Michigan Revenue Conference Hopes Fiscal Woes Are Receding

CHICAGO — The worst could be over for Michigan, according to economists and fiscal officials who gathered in Lansing Friday for the state’s twice-annual revenue estimating conference.

“2009 is now in the rear-view mirror, and Michigan has survived,” said University of Michigan economist George Fulton. “The question is where do we go from here, and that depends on the strength of the recovery of the U.S. economy and the viability of the Detroit Three.”

The cautiously optimistic picture comes even though the state’s general fund revenues have come in $244 million below the last fiscal year projection issued in ­January.

But revenue for the school aid fund, which is larger than its general fund, have come in higher than originally expected. The growth likely means K-12 education is safe from cuts next year.

Lawmakers and Gov. Jennifer Granholm will use the revised fiscal figures to help craft the 2011 budget. Michigan’s fiscal year begins Oct. 1.

Heading into fiscal 2011, officials said they expect an improving economy to boost revenue by nearly $500 million above earlier projections. But Michigan is still expected to face a budget shortfall of roughly the same size without cuts or new revenue.

State Treasurer Robert Kleine said at the conference that lawmakers would not be able to continue to cut their way out of the budget shortfall, and that Michigan needs an overhaul of its tax system.

When adjusted for inflation, the state’s 2010 revenues match those in 1967, according to Kleine.

“The general fund has been decimated by tax reductions,” he said.

Kleine said Michigan’s tax burden fell 1% from 1999 to 2007, the largest decline of any state. He estimated it has fallen another 1% since 2007, representing a total revenue decline of $2 billion annually.

“Taxpayers are paying a smaller share of their income to support state services,” he said. “We have a revenue problem, not a spending problem. The budget problems will persist until our state tax system is modernized.”

Friday’s conference was likely Kleine’s last, as he serves under Granholm, who is nearing the end of her two-term limit.

“I can’t imagine a more difficult period than the last few years,” he told ­lawmakers.

But like others at the conference, he believes the state’s economy is starting to recover. “Michigan is participating in the [national] economic recovery and will continue to participate,” he said.

Michigan’s revenues are estimated separately by the House and Senate Fiscal Agencies and the state treasury. The three agencies then hammer out a consensus revenue estimate.

General fund revenue came in $244 million below January estimates. The drop was due largely to lower-than-expected income and business tax collections, analysts said.

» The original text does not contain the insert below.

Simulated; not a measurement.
{"formula": "TiOBr", "space_group": "Pmmn", "property": "relaxed structure and ground state", "method": {"name": "LAK", "program": "VASP 6.6.1", "in_general": "The crystal is relaxed with density functional theory in VASP, a plane-wave PAW code, using LAK, a meta-GGA functional, with spin. DFT starts from a learned potential's guess (PET-MAD or PET-OMat) where that lies near the starting structure, and from the starting structure too where the guess goes far. A few collinear magnetic orders are tried wherever a moment survives, and the relaxation keeps the starting symmetry unless such an order lowers it. All this is at 0 K, for perfectly ordered crystals, without zero-point energy, spin–orbit coupling, a Hubbard U or long-range dispersion forces. VASP gives the energies, forces and stresses, and our own optimiser moves the atoms and the cell, with the stress corrected for the finite cutoff."}, "structure": {"origin_choice": 2, "cell": {"a": 3.57, "b": 3.781, "c": 8.623}, "sites": [["Ti", "2a", 0.25, 0.25, 0.111], ["O", "2b", 0.25, 0.75, 0.0499], ["Br", "2b", 0.25, 0.75, 0.6737]], "relaxed_in": "LAK", "starting_structure": "a measured one from the Crystallography Open Database", "before_relaxation": {"space_group": "Pmmn", "origin_choice": 2, "cell": {"a": 3.487, "b": 3.787, "c": 8.529}, "sites": [["Ti", "2a", 0.25, 0.25, 0.1108], ["O", "2b", 0.25, 0.75, 0.055], ["Br", "2b", 0.25, 0.75, 0.672]]}}, "values": {"volume_Å3_per_atom": 19.4, "density_g_per_cm3": 4.1, "formation_energy_eV_per_atom": -2.417, "band_gap_eV": 0.55, "least_direct_gap_eV": 0.64, "magnetic_order": "antiferromagnetic", "net_spin_moment_μB_per_formula_unit": 0.0, "largest_atomic_spin_moment_μB": 0.68}, "measured": ["Measured at an unlisted temperature: a = 3.487 Å, b = 3.787 Å and c = 8.529 Å (Zeitschrift für anorganische und allgemeine Chemie 387, 137, 1972; COD 1523160). The relaxed volume is 3.3% larger. In the measured cell, the relaxed fractional coordinates put every atom within 0.05 Å of its measured place."], "notes_on_the_results": {"notes": ["Relaxed TiOBr: space group Pmmn, 6 atoms in the primitive cell, 19.40 Å³ per atom, 4.10 g/cm³", "Neighbours: Ti has 4 O (2 at 1.96 and 2 at 2.26 Å, the nearest two 149° apart) and 2 Br at 2.58 Å [TiO₄Br₂ octahedron, uneven bonds, angles 81 to 104°]. O has 4 Ti (2 at 1.96 and 2 at 2.26 Å, the nearest two 149° apart). Br has 2 Ti at 2.58 Å (88° apart). The shortest Ti–Ti distance is 3.23 Å.", "The strongest bonds, judged by their lengths, form layers, and the shortest contact between those is Br–Br at 3.97 Å.", "DFT ends in this structure both from the starting structure and from a learned potential's guess.", "Formation energy: −2.417 eV per atom, from ω-Ti (space group P6/mmm, ferrimagnetic in LAK, unlike the real metal; LAK puts this form 16 meV per atom lower than hcp Ti), O₂ molecules and solid Br₂ (space group Cmce).", "Magnetism: antiferromagnetic, with no net moment. Spins are opposed in half of the Ti–Ti pairs at 3.23 Å and in all at 3.57 Å. The spins form alternating (102) layers, 2.7 Å apart. The pairs that O bridges at over 140° are Ti–O–Ti at 3.78 Å (149°), all parallel. The moments within atomic spheres, whose radii are about 0.4 of each atom's shortest bond and so grow with it, are Ti ±0.68 μB.", "This is the lowest state found from ten collinear starts. On the structure relaxed from parallel spins, rougher runs with fewer k-points give the states these energies in meV per Ti, by the share of Ti–Ti pairs that are opposed: this order (half at 3.22 Å, all at 3.61 Å, none at 3.78 Å, half at 7.18 Å and none at 7.21 Å), −1.4; half at 3.22 Å, all at 3.61 Å, half at 3.78 Å, half at 7.18 Å and none at 7.21 Å, −1.3; half at 3.22 Å, all at 3.61 Å, all at 3.78 Å, half at 7.18 Å and none at 7.21 Å, −0.7; parallel, 0. With each relaxed and with the full k-points, this state lies 5.3 meV per Ti below parallel spins. The list leaves out further states, from 0.0 up.", "Band gap (LAK): 0.55 eV, indirect. The least direct gap is 0.64 eV. That is in the zone of the magnetic cell, which is twice as large as the crystal's primitive cell and folds its bands."]}, "run_times": {"this_calculation": ["VASP, LAK single point, 16 runs: from 72 s (6 atoms, 72 k-points, light settings) to 11 min (12 atoms, 40 k-points, spin-polarised, light settings) on 4 vCPUs, summing to 75 min.", "VASP, LAK single point, 2 runs (24 atoms, spin-polarised, light settings): 8.8 min (32 k-points) and 9.9 min (3×3×3 k-mesh) on 16 vCPUs.", "The learned potential PET-OMat, finite-difference Hessian to precondition DFT's relaxation, 6 runs: from 8 s (12 atoms) to 10 s (6 atoms) on 4 vCPUs (AMD EPYC), summing to 56 s.", "VASP, LAK relaxation, 6 runs (spin-polarised): from 3.1 min (6 atoms, 80 k-points, 3 steps) to 22 min (12 atoms, 54 k-points, 8 steps) on 16 vCPUs, summing to 60 min.", "VASP, LAK relaxation (6 atoms, 48 k-points, spin-polarised, 5 steps): 6.8 min on 4 vCPUs (AMD EPYC).", "VASP, LAK single point with band energies (12 atoms, 84 k-points, bands at 190 k-points, spin-polarised): 21 min on 16 vCPUs (AMD EPYC).", "Together these used 32 vCPU-hours."]}}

Collections of the two-year-old Michigan Business Tax fell roughly $350 million below January projections. The shortfall is due largely to businesses overpaying the tax last year and then qualifying for refunds, officials said.

“Things turned out to be a lot worse than anybody thought they would, so in the past year quarterly payments were too high,” said treasury official Jay Wortley. “This year businesses are adjusting them down.”

School aid fund revenue, meanwhile, is $292 million above earlier projections. That’s largely due to better-than-expected sales tax revenue, which was expected to increase by 1% overall this year.

The improvement means the school aid fund could have a surplus of around $400 million next year, money that lawmakers could use to cover the general fund deficit.

The general fund is expected to total $6.6 billion in fiscal 2010, according to the House Fiscal Agency, a decrease of $715.6 million from fiscal 2009.

The school aid fund is expected to total $12.5 billion this year, a decrease of $167.5 million from last year. The budget stabilization fund is expected to total $2.3 million this year.